Google for UserAssist and you’ll find several pages where this is explained in detail, like this one. Some of these pages mention programs to decrypt ROT13, but I didn’t find a program to display and manage the UserAssist data. So I decided to write my own, just for the fun of it.

I wanted this program to have a GUI and I didn’t want to spend much time coding low-level details, so I decided to code it with the Microsoft .NET 2.0 Framework.
I posted my program (source code and binaries) here on the gotdotnet site.

Download the ZIP file, you’ll have to extract UserAssist\UserAssist\bin\Release\UserAssist.exe to get my program. There is no setup, it’s just one executable.

I used Microsoft Visual C# 2005 Express Edition because it’s free, so you can examine and modify my program. But it’s not needed to run my program, you’ll only need the .NET Framework 2.0 runtime to run my program (download it only if you have a problem running my program, if you have an up-to-date version of Windows XP, the .NET 2.0 Framework will already be installed).

My program displays the decrypted UserAssist entries as a treeview:

ROT13 is a monoalphabetic substitution cipher, these ciphers are very easy to decrypt, e.g. by frequency analysis. The namespace System.Security.Cryptography in .NET 2.0 does not implement the ROT13 cipher, I had to implement my own method.

While I developed my program, I became intrigued with the binary data. Because I had no access to the Internet at that time, I had to resort to the good old trial and error technique to discover the meaning of this data (I tested my program on Windows XP SP2).
For all entries starting with UEME_RUN, the binary data is 16 bytes long. The first 4 bytes at first always remained zero, and the fifth byte increased with one each time I ran the corresponding program (like notepad.exe). Because the sixth, seventh and eight byte are zero, I surmized that the 4 bytes starting at byte 5 are a 32 bit counter. Data on Intel machines is usually stored in little-endian format, this means that the least significant byte is stored first, e.g. a 32 bit integer with value 9 is stored as 09 00 00 00. When I ran a program the first time, this counter was initialized to the value of 6. This was also the case when I deleted the entry and ran the program again.
The remaining 8 bytes changed apparently at random each time I ran the corresponding program, but in fact only the least significant bytes changed. I hypothesized that the remaining 8 bytes are a timestamp. I ran notepad, noted the value of the 8 bytes, ran notepad exactly one minute later and noted the new value of the 8 bytes. The difference was 0x23B9D020, or 599380000, which is almost equal to 60 seconds times 10.000.000. Hence it definitely was a timestamp, I tried to convert the 8 last bytes to a timestamp with the C# method DateTime.FromFileTime, and Bingo!, I got the date and time when I last ran notepad.

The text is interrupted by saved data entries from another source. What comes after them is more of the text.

DFT results

GFN1-xTB (tight binding) predicts that Al₄InPAs₄ (R3m) has a volume of 22.5 Å³ per atom. LDA gives AgHg2GaTe4 (I-42m) (-1.2% biaxial strain in the (001) plane) a volume of 31.4 Å³ per atom. BEEF-vdW predicts that Nb₂ZrCaB₈ (Immm) has a volume of 10.0 Å³ per atom. LDA predicts that BiSbSSe₂ (C2/m) has a volume of 25.5 Å³ per atom. r2SCAN+rVV10 gives Sn₂SSeTe₂ (P3m1) (remark: doubtful: it relaxed to a cell whose proportions differ from the given one's by over 8%) a volume of 28.0 Å³ per atom. OFR2 predicts that WNb₂TiP₄ (Pmm2) has a volume of 15.2 Å³ per atom. r2SCAN+rVV10 predicts that Cu₅SbTe₂ (I4/mmm) has a volume of 18.6 Å³ per atom. PBEsol gives molybdenum monoarsenide (P6̄m2) a volume of 15.8 Å³ per atom. rVV10 predicts that InScSb₂Se₆ (R3m) has a volume of 27.0 Å³ per atom. Experiment gives Cu2LiSi (Fm-3m) at ambient pressure a volume of 12.04 Å³/atom (diffraction). PET-OMAD-S (machine-learned potential) predicts that Cu₂LiSi (Fm3̄m) (under an applied pressure of 15 GPa) has a volume of 10.3 Å³ per atom. r2SCAN gives ThLaN₂I (P2₁/m) a volume of 26.1 Å³ per atom. PET-MAD-S 1.6 (machine-learned potential) predicts that MgBe4S2Se3 (Imm2) has a volume of 17.6 Å³ per atom. r2SCAN predicts that Li2SiF6 (P-31m) has a volume of 8.9 Å³ per atom. HSE06 gives MoSiGe (P3₂12) (under an applied pressure of 9 GPa) a volume of 13.4 Å³ per atom. PBEsol gives Sn₂CaSe₃ (Immm) a volume of 26.3 Å³ per atom. MACE-MPA-0 (machine-learned potential) gives Ag₂NiLa₃ (P4/mmm) a volume of 26.1 Å³ per atom.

We ran DFT-r2SCAN on ScAgGa in Imm2 and found that its interband ε2 (0.5 eV) is 16, its interband ε2 (0.75 eV) is 34, its interband ε2 (1 eV) is 34, its interband ε2 (1.25 eV) is 38, its interband ε2 (1.5 eV) is 28 and its interband ε2 (2 eV) is 15.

DFT results

formula & system & theory & remark & binding energy offset of the hafnium 4f7/2 photoemission peak from the substrate's own peak [eV] \\
\hline
amorphous HfO2 surface at a coverage of 6.7 F atoms per nm² & surface Hf atom (bonded to F and 5 O, and to O of the adsorbate; 3.3 Å below the adsorbate-free surface's top heavy atom) beside reacted acetic acid (split into C2H3O2 (on Hf) and H (on O)), adsorbed at an areal density of 0.84/nm² & PBEsol ΔSCF on r²SCAN+rVV10 geometries & its lab check passed, but had no case like this; one small patch, and a learned potential made the glass; the surface is metastable, as it has a lower form; other products may be lower; less sure for a transition metal in a compound & 0.24 \\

Now back to the first 4 bytes. I noticed a trend: they are set to the value of the last 4 bytes of the UEME_CTLSESSION, and these 4 bytes appear to be a 32 bit counter that increases each time the user logs on (only after a reboot?). I need to analyze this further.

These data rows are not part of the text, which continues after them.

First-principles data

Cd₄S₂TeSe (Pmm2), 62% unlike-species pairs, Pm ordering
functional: PBEsol
atomic volume: 27.8 Å3/atom

Tl₂SnTe₃ (C2/m), (001) plane strained biaxially by -2.4%
functional: rev-vdW-DF2
strain energy per atom: 6.134 meV atom⁻¹
mean in-plane normal stress in the tension-positive convention: -1.163 GPa

ordered Sc₀.₅Ga₀.₅N (R3̄m)
functional: r²SCAN
density ρ: 5.669 g/cm3
average nearest-neighbor distance: 2.174 angstrom
cell length a: 3.105 angstrom
lattice parameter c: 30.03 angstrom
mean bond length between the Ga site and its 6 nearest neighbours: 2.155 angstrom

hexagonal cadmium telluride, (0001) plane strained biaxially by -1%
functional: PBEsol
remark: without LO-TO splitting
ω_max(Γ): 147 1/cm
experiment: unstrained CdTe (F-43m): highest zone-centre phonon 141 cm⁻¹ (Raman scattering)

wurtzite indium arsenide (P6₃mc), (112̄0) plane strained biaxially by +1.2%
functional: SevenNet-l3i5 (machine-learned potential)
softest optical mode frequency at q = 0 (negative if unstable): 48.84 1/cm

Pb₂HfSnO₆ (P4mm)
functional: PBEsol
hole effective mass (harmonic mean over directions): 0.916 m_0

K₂Sr₃La₂O₇ (Immm), -1.2% uniaxial deformation along [100]
functional: optB88-vdW
calculated VBM–CBM gap: 1.85 eV

indium oxide (C2/m), -1% uniaxial deformation along [001]
functional: PET-MAD-S 1.6+D3(BJ) (machine-learned potential)
atomic volume: 13.0 Å3/atom
experiment: unstrained In2O3 (R-3c): volume 12.61 Å³/atom (diffraction)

To summarize, the 16 data bytes are organized as:
• 4 bytes, meaning unknown, probably a 32 bit integer, appears to be a session counter
• 4 bytes, a 32 bit integer, counts the number of times the corresponding program was executed, is equal to 6 for the first run
• 8 bytes, a 64 bit timestamp, last time the corresponding program was executed

When you select an entry in the treeview, the binary data will be decoded and displayed at the bottom of the form.

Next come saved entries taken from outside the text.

DFT results

crystal  symmetry  system  theory  remark  volume [Å³ per atom]  expt.
PbCdSnS3  Imm2  -  PET-OMat-S (machine-learned potential)  -  24.4  -
BaPbHgO2Br2  Cm  -  hybrid DFT (HSE06)  -  25.6  -
Al2Te3  I41md  +1.2% uniaxial strain along [110]  SG4  -  34.2  -
Sc3Hf2NbIr6  Cmmm  -  MACE-MPA-0 (machine-learned potential)  -  16.9  -
MnSbS2Br  C2/m  under biaxial strain of -3% in the (001) plane  DFT (r2SCAN)  -  22.7  unstrained MnSbS2Br (C2/m): volume 23.38 Å³/atom (diffraction)
Fe2InSi  P4/mmm  AFM, alternating (110) planes  DFT (r2SCAN)  -  13.5  -
NdHI2  R3m  -  rVV10  not the ground state  28.8  -
ScNiAl2  Cmcm  +1.2% uniaxial strain along [100]  DFT (PBEsol)  -  15.6  -
Sn2PbCdSe4  Cmmm  -  DFT (PBEsol)  -  25.7  -
MnNiF6  R-3  -  DFT (PBEsol)  -  11.5  -
Ni2AgCuSn4  P-3m1  -  DFT (PBEsol)  -  18.4  -
Hf4GaGeB2  P-6m2  -  hybrid DFT (HSE06)  -  17.4  -
InS  Pnnm  [001] axis strained uniaxially by +1.5%  DFT (r2SCAN)  -  24.9  unstrained InS (Pnnm): volume 23.29 Å³/atom (diffraction)
Mn3CoPtNi  P4mm  -  DFT (PBEsol)  -  12.6  -
MgHg2SSe2  Cmc21  -  DFT (PBEsol)  -  26.7  -
F  C2/m  -  PET-MAD-S 1.6+D3(BJ) (machine-learned potential)  -  14.7  -
coesite (SiO2)  -  under biaxial strain of -2% in the (100) plane  Vashishta (force field)  -  11.4  unstrained SiO2 (C2/c): volume 11.45 Å³/atom (diffraction)
Ti2VMo2  R-3m  at 6 GPa  PET-OMAD-S (machine-learned potential)  -  14.4  -
α-V2O5  Pmmn  -  PET-OMAD-S+D3(BJ) (machine-learned potential)  -  12.1  volume 12.91 Å³/atom (diffraction)
BaSr2S3  C2/m  -  rev-vdW-DF2  -  29.5  -
InAlB2N4  I-42m  -  DFT (r2SCAN)  -  9.0  -
ScZrFeGe2  C2/m  -  DFT (r2SCAN)  -  16.8  -
Mg2CdTe3  I4/mmm  -  SevenNet-0 (machine-learned potential)  -  27.5  -
rock-salt GeS  Fm-3m  -  DFT (PBEsol)  -  19.0  GeS (Pnma): volume 20.54 Å³/atom (diffraction)
Ca5Au4Mg  P4/mmm  -  DFT (r2SCAN)  -  25.0  -
Pb2SnSTeSe  Cm  -  DFT (PBEsol)  -  28.4  -
TiSn3S4Te4  C2  under biaxial strain of +1.5% in the (100) plane  DFT (PBEsol)  -  27.0  -
Ta4N5  I4/m  -  DFT (PBEsol)  -  11.0  -
Zr3Pt4Sb4  I-42m  -  DFT (LDA)  -  22.5  -
Sr3MoO6  C2/m  20 GPa  CHGNet 0.3.0 (machine-learned potential)  -  13.2  -
HgCd7S6Se2  P3m1  -  PBEsol+D3(BJ)  -  24.6  -
V2GaB  P63/mmc  -  MACE-MPA-0 (machine-learned potential)  -  12.6  -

My program should be self-explanatory.

Right-click an entry to clear it:

Clear All will delete the root keys, thus deleting all entries and also preventing Windows Explorer to record program execution until you perform a new logon (in fact, the entries are (re)created when Windows Explorer is started).

Caution: the UserAssist entries are used by Windows to display programs you use frequently in the Start menu:

Clearing the UserAssist entries will impact the Most Frequently Used Programs portion of your Start menu.

Reverse-Engineering the UserAssist entries was relatively easy, but I can’t explain why they are ROT13 encrypted!